Return only the stretch of the material below that begins with the line containing "potential) | 15 |" and ends with the line containing "HISS+SOC | 14 |", exactly; both of those lines belong to it.
──────── MATERIAL SHOWN ────────
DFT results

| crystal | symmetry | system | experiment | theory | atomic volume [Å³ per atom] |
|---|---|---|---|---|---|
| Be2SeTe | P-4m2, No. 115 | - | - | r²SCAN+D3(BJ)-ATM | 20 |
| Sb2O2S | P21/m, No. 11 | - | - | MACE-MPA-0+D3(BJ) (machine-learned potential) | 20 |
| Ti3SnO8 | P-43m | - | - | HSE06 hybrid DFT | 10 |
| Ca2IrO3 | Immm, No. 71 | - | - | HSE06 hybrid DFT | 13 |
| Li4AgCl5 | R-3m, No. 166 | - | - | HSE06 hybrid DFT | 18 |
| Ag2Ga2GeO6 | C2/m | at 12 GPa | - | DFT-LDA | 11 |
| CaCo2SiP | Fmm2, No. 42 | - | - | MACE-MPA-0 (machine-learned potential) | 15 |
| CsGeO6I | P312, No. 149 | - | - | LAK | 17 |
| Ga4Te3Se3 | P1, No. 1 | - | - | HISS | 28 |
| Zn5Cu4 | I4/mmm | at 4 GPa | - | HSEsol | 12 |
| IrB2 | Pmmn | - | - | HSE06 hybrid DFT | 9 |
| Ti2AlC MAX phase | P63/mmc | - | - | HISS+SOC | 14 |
────────
──────── MATERIAL SHOWN ────────
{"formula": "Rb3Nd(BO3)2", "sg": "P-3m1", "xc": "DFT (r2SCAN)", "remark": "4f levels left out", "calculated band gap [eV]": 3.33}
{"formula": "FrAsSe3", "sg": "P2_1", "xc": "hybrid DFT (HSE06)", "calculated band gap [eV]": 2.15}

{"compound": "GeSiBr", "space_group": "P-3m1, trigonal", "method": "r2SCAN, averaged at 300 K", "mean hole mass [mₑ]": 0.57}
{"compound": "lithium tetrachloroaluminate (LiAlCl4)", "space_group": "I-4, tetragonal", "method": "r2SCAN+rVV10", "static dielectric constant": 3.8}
────────
REPLY —
| CaCo2SiP | Fmm2, No. 42 | - | - | MACE-MPA-0 (machine-learned potential) | 15 |
| CsGeO6I | P312, No. 149 | - | - | LAK | 17 |
| Ga4Te3Se3 | P1, No. 1 | - | - | HISS | 28 |
| Zn5Cu4 | I4/mmm | at 4 GPa | - | HSEsol | 12 |
| IrB2 | Pmmn | - | - | HSE06 hybrid DFT | 9 |
| Ti2AlC MAX phase | P63/mmc | - | - | HISS+SOC | 14 |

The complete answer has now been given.